My initial dubious impression of the man had completely vanished. In the last three days I had only uttered about 50 words. I was craving some human contact through which I would be able to have a fluid conversation in my own language for a few minutes. Having felt lost in and exhausted by the busy state of the town, the man’s familiar face provided an element of reassurance. So I went ahead and did something that would have probably been classed as ‘breaking a rule’ back home – going to have a drink with a male I hardly knew, and a much older male at that. But the man’s age wasn’t on my mind at all as we found a table on an upstairs terrace and chatted about Canada. He said I seemed to know the western side of the country better than him. His name was Kevin and he worked in the civil service, but loved cycling in his free time.
As he ordered and paid for our drinks, attempting some basic German with our waitress, I realised that Kevin was a genuinely good-natured person. I told him about my degree and my hobbies, and that I would be volunteering at the Olympics when I returned. With a big smile he said, “Well it seems like you have a lot going for you, Shannon.” Those words have stuck with me since.
Once we had finished our beers (I tactically ordered a half-pint so he wouldn’t have to wait for me), we headed back downstairs into the street. I felt rejuvenated, my batteries recharged. Kevin planned to spend a few more hours in Freiburg, while I needed to head back to the station. After a quick hug goodbye, we parted ways for the second and final time. There would be no sharing of contact details to keep in touch, as is so often the trend amongst young travellers who have spent a few drunken hours together. It was just simply an hour of shared company that made the day a little more interesting for both.
I’ll likely never see that man again, and so he will never know how valuable I found his company for that short time (unless, of course, he finds this blog!) I had never felt so glad to see such a familiar face whose owner I was so unfamiliar with.
My dad told me two things before I travelled solo for the first time: 1) that travelling alone makes one more open to new people and new experiences, and 2) that it makes one realise that people are nice. After that morning in Freiburg, I realised that I had underestimated the applicability of his statement. It’s something that is not just relevant to people you meet in bars or on a tour, someone sat next to you on the bus or sleeping in your dorm; it can also be relevant to random situations where there is no expectation of speech and interaction. If someone is alone abroad, they are likely to feel more receptive to the company of an unfamiliar person, if that person seems more familiar than the alternatives. And yet, if they were in their home country, they might not even consider approaching a stranger.

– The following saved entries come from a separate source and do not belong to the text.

| formula | system | theory | remark | energy of the final state relative to the neutral dangling bond alone and H2S in the gas [eV] |
|---|---|---|---|---|
| •Si≡N3 defect near the interface of Si₃N₄ on polar-face GaN | 1.0 Å into the amorphous Si3N4 from interface 2, the N face, (000-1), of GaN against Si3N4, total charge 0, reaction: Si• + H2S → Si-SH + H | RPBE | one path at one site in one model; the bonds that change differ from those named; the end was held apart, and is no minimum; the path dips below its end; not checked against measurements | 2.54 |
| a Si dangling bond (backed by one Ge, one O and one Si) near the interface of HfO2/SiO2 on Si0.75Ge0.25(001) strained to Si | 0.6 Å into the Si0.75Ge0.25 from interface 1, the upper (001) face of Si0.75Ge0.25 against SiO2, total charge 0, reaction: Si• + H2S → Si-SH + H | HSE | one path at one site in one model; the released atom ends up bonded, not free; an end point may not be fully relaxed; the path dips below its end; not checked against measurements | 1.01 |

amorphous InGaZnO4, O atom (bonded to 1 In, 1 Ga and 1 Zn at 1.83 to 2.16 Å), no defects, quench #2 by HSE06 on r2SCAN geometries (remark: such values missed their lab check; a learned potential made the glass) → quadrupole coupling C_Q of ¹⁷O 4.99 MHz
{"formula": "Gd3CuSiS7", "sg": "P63", "xc": "r2SCAN", "heat of formation [eV per atom]": -1.76}
{"formula": "Sc3AsS", "sg": "Pnma", "xc": "r2SCAN", "remark": "metallic, and in good metals electrons carry most of the heat", "bulk/shear modulus ratio": 1.55, "longitudinal acoustic velocity [km/s]": 6.27, "transverse speed of sound [km/s]": 3.70, "average speed of sound [km/s]": 4.10, "Debye temperature (Θ_D) [K]": 456, "κ_L,min [W m⁻¹ K⁻¹]": 1.1}
{"formula": "CsCoTiSe3", "sg": "P21/m", "xc": "r2SCAN+rVV10", "ΔE to next VB (same spin) [eV]": 0.11}
{"formula": "UPmRb2Te4", "sg": "P2/m", "xc": "r2SCAN+rVV10", "heat of formation [eV per atom]": -1.46}
{"formula": "Ga3RuSc3Ge2", "sg": "P-62m", "case": "99Ru Mössbauer spectrum", "xc": "r2SCAN", "Ru IS vs. Ru metal [mm/s]": -0.31, "electric quadrupole interaction parameter eQV_zz for ruthenium [mm/s]": 0.22, "principal component of the electric field gradient at the ruthenium site [×10²¹ V/m²]": 2.79, "η_Q(Ru)": 0.00}
{"formula": "CsAgPaTe3", "sg": "P21/m", "xc": "r2SCAN+rVV10", "heat of formation [eV per atom]": -0.99}
{"formula": "Ba3AsI2", "sg": "C2/m", "xc": "r2SCAN+rVV10", "nearest-neighbour bond length d(Ba–As) [angstrom]": 3.23, "nearest-neighbour bond length d(Ba–I) [angstrom]": 3.45}
{"formula": "BaCrAs2O8", "sg": "C2/m", "xc": "r2SCAN+U", "heat of formation [eV per atom]": -2.01}
{"formula": "In7Ni2Mg3", "sg": "Cmmm", "xc": "r2SCAN", "wavelength of the dip in reflectivity [nm]": 500, "dip reflectivity R_dip [%]": 69}
{"formula": "Rh5MnS", "sg": "P4/mmm", "xc": "r2SCAN", "avg. Bader charge (Mn) [e]": 0.95, "avg. Bader charge (Rh) [e]": -0.11, "avg. Bader charge (S) [e]": -0.41}
{"formula": "Mg3PdZn2", "sg": "Cmmm", "xc": "r2SCAN", "bulk modulus B_0 [GPa]": 71}
{"formula": "PdRhSrGe2", "sg": "I-4m2", "xc": "r2SCAN", "Drude plasma energy ħΩ_p [eV]": 4.42, "rms electron group velocity at E_F [×10⁵ m/s]": 4.96, "product of electrical resistivity ρ and carrier mean free path λ [×10⁻¹⁶ Ω m²]": 13.4, "ω_p,min [eV]": 4.12, "max. plasma freq. [eV]": 4.55, "ρλ product along the best axis [×10⁻¹⁶ Ω m²]": 11.5}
* monoclinic HfO2(010) between TiN(001) electrodes with 7.5 more O per nm², O atom (bonded to 2 Ti at 1.93 to 2.14 Å and 2 Hf at 2.13 to 2.46 Å; 4.6 Å from the defect's centre; 1.9 Å into the monoclinic HfO2(010) from the electrode's outer plane) at an O vacancy (2.1 Å into the monoclinic HfO2(010) from the electrode's outer plane) in a stack: r2SCAN ΔSCF (remark: atoms' shifts narrowly missed their lab check; one small model of the interface; includes a wider rearrangement of the stack) O 1s chemical shift relative to the same atom in the absence of the defect 0.21 eV
* amorphous mixed oxide of indium, gallium and zinc in the atomic proportions 5:1:3, O atom (neighbours Ga at 1.95 Å (which has 4 O), In at 2.10 Å (6 O), In at 2.12 Å (6 O); 3.27 Å from the defect) at an O vacancy (charge 0; the missing O was bonded to 1 Ga and 2 Zn; nearest metals Ga at 1.6 Å, Zn at 1.7 Å, Zn at 1.7 Å, Zn at 3.0 Å and Zn at 3.2 Å): r2SCAN ΔSCF (remark: not checked against measurements; a learned potential made the glass) O 1s XPS binding energy shift vs. the mean over O atoms in the defect-free film -0.14 eV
Computed values

According to r2SCAN+rVV10, AuSb (20-21) (P6_3/mmc) has a surface energy σ of 0.60 J/m^2. According to r2SCAN+rVV10, the (0001) surface of K2SO3 (P-3m1) has a surface energy σ of 0.41 J/m^2.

Simulation summary

crystal; symmetry; functional; remark; E_form [eV/atom]; measured
ordered ZnSnSe1.5Te0.5; Cm; DFT (LDA); -; -0.35; -
SrHg3F8; Pm-3m; DFT (LDA); -; -2.48; -
InGeSn4Te6; C2/m; PET-OMat-S (machine-learned potential); -; -0.26; -
ordered MgS0.2Te0.8; R3m; DFT-PBEsol; -; -0.91; -
YNbO4; Cmmm; DFT-HSE06; -; -3.14; -
BaSrBiF; P4/nmm; PET-MAD-S 1.6 (machine-learned potential); -; -2.19; -
Cs2ZnCl4; I4/mmm; BEEF-vdW; -; -1.77; Cs2ZnCl4 (Pnma): formation enthalpy = -1340.5 kJ/mol (298.2 K, solution calorimetry)
BaCF; C2/m; r2SCAN+rVV10; doubtful: it includes the strain energy of another functional's geometry; -2.19; -
Ba3Mg2; P-3m1; DFT-PBEsol; -; 0.04; -
GaAl5N6; P31m; PET-OMAD-S (machine-learned potential); -; -1.35; -
Zr4NiCu3; P4/mmm; DFT-PBEsol; -; -0.18; -
Sn7S2SeTe4; R3m; DFT-PBEsol; -; -0.35; -
TaAl2; Cmcm; DFT-HSE06; doubtful: it includes the strain energy of another functional's geometry; -0.32; -
Ta2Al3Si; Fmmm; DFT-r2SCAN; -; -0.02; -
Mn5HgS2Te4; P3m1; PET-OMat-S (machine-learned potential); not the ground state; -0.19; -
VTi2Se4Te2; C2/m; TPSS; doubtful: it includes the strain energy of another functional's geometry; -0.86; -
SrAg2SeTe; P3m1; PET-OMAD-S (machine-learned potential); -; -0.77; -
ordered Hf0.5Zr0.5Se1.25Te0.75; Pm; r2SCAN+D3(BJ)-ATM; -; -1.36; -
BeHg3Se2Te2; Pmm2; TM; -; -0.14; -
La3AgN3; P4/mmm; PET-OMat-S (machine-learned potential); -; -1.10; -
CsYSTe; R3m; DFT-r2SCAN; -; -1.89; -
CsInBr3; Fm-3m; DFT-HSE06; doubtful: it includes the strain energy of another functional's geometry; -1.38; -
YHfIn2; P4/mmm; r2SCAN+SOC; -; -0.32; -
YScSe2; R-3m; DFT-PBEsol; -; -1.76; -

Calculated properties

1. orthorhombic Y₄GaS₂ (space group Cmcm): r2SCAN formation energy -1.5 eV per atom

Computed values

* (10-1)-oriented PtAuS$_2$O$_8$ surface (C2/m), terminated by O over 3 O, from the bulk band edges: r²SCAN valence band maximum below the vacuum level 7.4 eV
compound  case  functional  remark  result
monolayer MoS2  one impact of a neutral 25 eV He atom, incident along the normal, on a line that passes 1.44 Å from S at the top and 1.89 Å from S at the top, slab at 0 K, depths below the host's highest atom, negative above it  r2SCAN molecular dynamics  one trajectory, not a mean  instantaneous projectile kinetic energy (t = 10.3 fs) 18.28 eV; instantaneous projectile kinetic energy (t = 12.5 fs) 17.85 eV; instantaneous projectile kinetic energy (t = 17 fs) 17.96 eV; instantaneous projectile kinetic energy (t = 21.3 fs) 21.56 eV; instantaneous projectile kinetic energy (t = 23.2 fs) 23.25 eV; instantaneous projectile kinetic energy (t = 27.1 fs) 24.09 eV
C–C bond cleavage in star-shaped C4* to give CCC* + C* on the Ru(10-15) surface  star-C4: three bare carbon atoms around a fourth  r2SCAN+rVV10//rev-vdW-DF2  the same calculation in rev-vdW-DF2 missed its lab check  activation energy from the adsorbed reactant 0.39 eV
amorphous In-Ga-Zn-O (In:Ga:Zn = 2:1:1)  In atom (bonded to 5 O; 2.62 Å from the defect) at an O vacancy (charge +2; the missing O was bonded to 4 In; nearest metals In at 2.1 Å, In at 2.5 Å, In at 2.6 Å, In at 2.7 Å and Zn at 3.6 Å)  HSE06 on r2SCAN geometries  such values missed their lab check, which had only other elements; a learned potential made the glass  ¹¹⁵In nuclear quadrupole coupling constant (C_Q) -209 MHz
bare monoclinic-phase ZrO2 (-111) substrate  C atom (bonded to 3 H and C; one of 2 alike) of intact adsorbed iPrOH, coverage 0.75 per nm²  PBEsol ΔSCF on r2SCAN+rVV10 geometries  not checked against measurements  core-level C 1s binding-energy shift (relative to C bonded to 3 H and C in gaseous iPrOH) -0.33 eV
gaseous SbHF2  name: difluorohydridoantimony  ωB97M-V without VV10//ωB97X-D3(BJ)  -  molecular dipole moment 3.30 D
La/V co-doped tetragonal ZrO2 (P42/nmc) with 6.25% La and 6.25% V on the cation sites  stress-free, one quasi-random Zr28La2V2O64 cell  HSE06  the same calculation in r2SCAN+rVV10 missed its lab check; the tetragonal cell is distorted, and is tetragonal only on average  mean static relative permittivity at constant strain 40.2; smallest principal component of the clamped static dielectric tensor 25.3; middle eigenvalue of the static dielectric tensor at fixed strain 45.2; largest principal static dielectric constant at fixed strain 50.0
a-Ga-Zn-O (cation ratio Ga:Zn = 1:5)  Ga atom (bonded to 4 O; 3.84 Å from the defect) at an O vacancy holding one H (charge +1; as H on metal; the missing O was bonded to 1 Ga and 2 Zn; nearest metals Ga at 1.9 Å, Zn at 2.0 Å, Zn at 2.6 Å, Zn at 2.8 Å and Zn at 2.9 Å)  r²SCAN  not checked against measurements; a learned potential made the glass; includes a lasting rearrangement of the glass; without the cell's charged background, about 0.2 eV higher per unit of positive charge; with the core hole its sign may differ  Ga 1s BE shift (initial state only) vs. mean Ga BE of the defect-free film -0.39 eV; defect-induced initial-state shift in the Ga 1s binding energy of the same atom 0.04 eV
gaseous RhMeCl⁻  triplet, anion of: chloro(methyl)rhodium  ωB97X-D3(BJ)  -  ZPVE 0.934 eV; smallest harmonic wavenumber 80 cm⁻¹; highest harmonic frequency 3073 cm⁻¹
compound, system, method, remark, quadrupole coupling C_Q of ¹⁷O [MHz]
"InGaZnO4 (amorphous, low density, 5.53 g/cm³)", "O atom (bonded to 2 In and 1 Ga at 1.84 to 2.15 Å), pristine, quenched model 6", HSE06 on r2SCAN geometries, such values missed their lab check; a learned potential made the glass, 5.25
Computed values

When TiRuIr2O8 (space group Cmm2) (-1.6% uniaxial strain along [010]) is calculated with PBE, the longest center-to-vertex distance in the O coordination polyhedron is 2.029 angstrom and the average lateral strain is 0.307 %.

Calculated properties

Ba2Br5 (space group Ibam, No. 72); r2SCAN+SOC; ΔHf -2.26 eV atom⁻¹
In2ScGaN4 (space group Cm, No. 8), under biaxial strain of -1% in the (100) plane; PBEsol (remark: without LO-TO splitting); highest optical phonon frequency at Γ 609 1/cm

DFT results

[HSEsol] PbSi₅C₆ (space group P3m1, trigonal), neutral Pb on the Si site (Pb_Si) (site 5 of 5), supercell size: 36 atoms: computed widest gap near the Fermi level = 1.005 eV, computed gap between filled and empty levels = 1.005 eV
[LAK] Mg₃Al₃InSc₂O₁₂ (space group Cm, monoclinic) (remark: doubtful: it includes the strain energy of another functional's geometry): energy of mixing from InAlMgO4 and ScAlMgO4 in the R3m structure = 9.000 meV/atom
[r2SCAN+D3(BJ)] SnNbS₃Se (space group Cm, monoclinic), Sb substitutional on S (Sb_S) (site 5 of 6), 1 of 18 replaced: substitution energy = 1.72 eV
[rev-vdW-DF2] PtHfS₂Te₂ (space group Pm, monoclinic): density of states within about 0.2 eV of the Fermi level = 0.108 states/eV per atom
[r²SCAN] IrCu2Al3 (space group Cmmm), (100) surface, 8.4 Å film: work function = 4.67 eV
[LDA] Pb₂SSe (space group P3m1, trigonal), (112̄0) surface, 10.4 Å thick: electron affinity = 4.36 eV
[PBE] LaIrSi-type PtBaAs, (001) surface, 13.6 Å thick: density of states within about 0.2 eV of the Fermi level = 0.453 states/eV per atom
[MACE-MPA-0+D3(BJ) (machine-learned potential)] ZnMgO₂ (space group P3m1, trigonal), (112̄0) surface, 6.5 Å thick: surface energy = 1.47 J/m²
[PBEsol] B2 ZnTi (space group Pm3̄m, cubic), neutral Ti on the Zn site (Ti_Zn), supercell size: 32 atoms (remark: doubtful: the moment doesn't fit the electron count, so bands are partly filled on this k-mesh): net spin moment of the cell = 1.335 μB, largest spin moment on one atom = 0.544 μB
[PBEsol] PbLi₃ (space group Fm3̄m, cubic), neutral Pb vacancy (V_Pb), supercell size: 32 atoms: mean outward shift of the defect site's first shell of neighbours = 0.029 Å, largest shift of a host atom = 0.208 Å
[r2SCAN+D4] Bi₄Se₃S₃ (space group P2/m, monoclinic): mean electron effective mass = 0.20 electron masses
[PBEsol+D3] InLiO₂ (space group P4/nmm, tetragonal), neutral Li on the In site (Li_In), (001) biaxial strain ε = +1.5% (indexed on the ordered crystal's axes), 32 atoms per cell, elemental reference states (remark: doubtful: it includes the strain energy of another functional's geometry): formation energy = 2.57 eV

Calculated properties

Compound & Symmetry & Functional & Volume [Å³/atom] \\
\hline
CaIn2GeO6 & R-3, No. 148 & AM05 & 13.6 \\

First-principles data

compound	symmetry	method	Fe 3d orbital occupancy per atom	E_F-referenced center of mass of the occupied Fe 3d partial DOS [eV]	Ti 3d orbital occupancy per atom	E_F-referenced center of mass of the occupied Ti 3d partial DOS [eV]	Te 5s orbital occupancy per atom	E_F-referenced center of mass of the occupied Te 5s partial DOS [eV]
FeTe2Ti	Pmna, orthorhombic	r2SCAN+rVV10	6.7	-2.85	2.9	-1.86	1.8	-11.64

1. TlReO4 (thallium rhenium oxide) (space group Cmcm): r²SCAN volume 20.4 Å³/atom [expt.: TlReO4 (P21/c): volume 18.22 Å³/atom (diffraction)]
2. Pb3O(OH)2I2 (space group C2/m): r²SCAN volume 24.3 Å³/atom
3. quartz-type GeO2: PBE volume 14.4 Å³/atom [expt.: volume 13.53 Å³/atom (diffraction)]
4. intermetallic NiGa (space group P2_13): r²SCAN volume 12.2 Å³/atom [expt.: NiGa (Pm-3m): volume 12.02 Å³/atom (diffraction)]
5. PbCuO2 (lead copper oxide) (space group Imma): r2SCAN+rVV10 volume 13.9 Å³/atom
6. intermetallic CeNi5Sn3 (space group Cmcm): r²SCAN volume 17.4 Å³/atom
7. Ag4Sn3Se5 (space group R-3m): PBE volume 25.0 Å³/atom
8. TiSiAs (space group Pnma): r2SCAN+rVV10 volume 15.7 Å³/atom
9. intermetallic VWNi6 (space group P4/mmm): r²SCAN volume 11.2 Å³/atom
10. Ti2ZrBC2 (space group Cmcm): r²SCAN volume 11.4 Å³/atom
11. TlPb2CmTe4 (space group I4/mmm): r²SCAN volume 35.0 Å³/atom
12. ZrSiTe (space group P4/nmm): rev-vdW-DF2 volume 21.6 Å³/atom [expt.: volume 21.58 Å³/atom (diffraction)]
13. GaCsS2-mC16: PBE volume 33.1 Å³/atom [expt.: volume 30.83 Å³/atom (diffraction)]
14. Rb2SiF6 (space group Fm-3m): r²SCAN volume 16.5 Å³/atom
15. NdFe4P12 (neodymium iron phosphide) (space group Im-3): r²SCAN volume 13.9 Å³/atom [expt.: volume 14.00 Å³/atom (diffraction)]
16. PbAl2O(BO3)2 (space group R32): HSE06 volume 14.2 Å³/atom
17. Sc4Hf3O12 (scandium hafnium oxide) (space group R3): r²SCAN volume 11.5 Å³/atom
18. CuCrF5 (copper chromium fluoride) (space group C2/c): r²SCAN volume 12.0 Å³/atom
19. Te2Br (space group P-1): rev-vdW-DF2 volume 34.9 Å³/atom [expt.: Te2Br (Pnma): volume 31.98 Å³/atom (diffraction)]
20. Ca3Ga2P4 (calcium gallium phosphide) (space group C2/c): r²SCAN volume 22.3 Å³/atom
21. intermetallic Lu12Ni2Sn3 (space group I4/mmm): r²SCAN volume 25.2 Å³/atom
22. CsTlSn2Te6 (cesium thallium tin telluride) (space group P3_1): r²SCAN volume 41.6 Å³/atom
23. Zn5(ClO4)(NO3)9 (space group P1): r2SCAN+rVV10 volume 11.7 Å³/atom
24. intermetallic SmPt2In7 (space group I4/mmm): r²SCAN volume 23.1 Å³/atom
25. HfGe2O6 (space group P-31m): r²SCAN volume 10.3 Å³/atom
26. NaTlHg2F6 (space group Pmc21): r2SCAN+rVV10 volume 15.5 Å³/atom
27. Ba3Tm4O9 (space group R3): r²SCAN volume 16.3 Å³/atom [expt.: volume 16.51 Å³/atom (diffraction)]
28. VMnCo2As2 (vanadium manganese cobalt arsenide) (space group I-42d): r²SCAN volume 14.0 Å³/atom
29. LiTaPd2 (space group C2/m): r²SCAN volume 15.3 Å³/atom
30. ZnCrVO5 (zinc chromium vanadium oxide) (space group C2/c): r2SCAN+U volume 11.9 Å³/atom
31. Th2AsON (space group Cmme): HSE06 volume 19.5 Å³/atom
32. B4C (space group Cm): r²SCAN volume 7.2 Å³/atom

First-principles data

* AlBN2 [R3m], at p = 10 GPa: DD-RSH-CAM computed E_gap 5.06 eV
* AgNiP [P4/nmm], on the lattice of MgNiP: optB86b-vdW computed E_gap 0.00 eV
* SnHf2S3Se3 [P3m1]: HSE06+D3(BJ) computed E_gap 0.81 eV
* SnS [Cmc21], at 1 GPa: PBE0 computed E_gap 1.79 eV [measured: SnS (Pnma) at ambient pressure: band gap = 1.06 eV (single crystal, XPS and inverse photoemission)]
* Ni2Sr2OSe2F2 [I4/mmm], at p = 12 GPa: HSE12s computed E_gap 0.00 eV
* AuLaTe2 [Pnnm]: evGW0@r2SCAN computed E_gap 1.98 eV
* GaNaSTe [Cc], fixed AgGaSTe cell: HSE computed E_gap 2.92 eV
* PtSn2Se5S [Cm]: HSE computed E_gap 1.62 eV
* GaRu2W [Fm-3m]: HSE computed E_gap 0.00 eV
* NbNa3S2Se2 [Fmm2]: HSE computed E_gap 2.33 eV
* Al2GaInP2Sb2 [P2]: GGA-PBEsol computed E_gap 0.31 eV
* Ge2SiN4 [Imma], (001)-plane biaxial strain: -0.75%: PBE0 computed E_gap 4.38 eV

Calculated properties

| Compound | System | Method | Dipole moment [D] |
|---|---|---|---|
| gaseous HSO2 | name: hydridodioxosulfur | ωB97M-V without VV10//ωB97X-D3(BJ) | 2.58 |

I now have a better understanding of why people in a foreign country sometimes crave contact with someone that speaks their language. It can be a form of comfort – a reassurance when one is feeling insecure in or disillusioned by their unfamiliar surroundings. There is no shame in craving some ‘home-away-from-home’ moments – everyone is bound to experience that need at some point whilst travelling alone.
The rare coincidence of seeing someone again in a foreign land made it seem silly for me to avoid approaching the Canadian man. It seemed like one of those moments that happened for a reason, to not only boost my morale but teach me a life lesson.
So if you’re overseas and an older stranger starts talking to you enthusiastically, go with your gut of course, but try not to make assumptions about their intentions and subsequently dismiss them off the bat. A few days later, you might appreciate their bold and unconditional friendliness.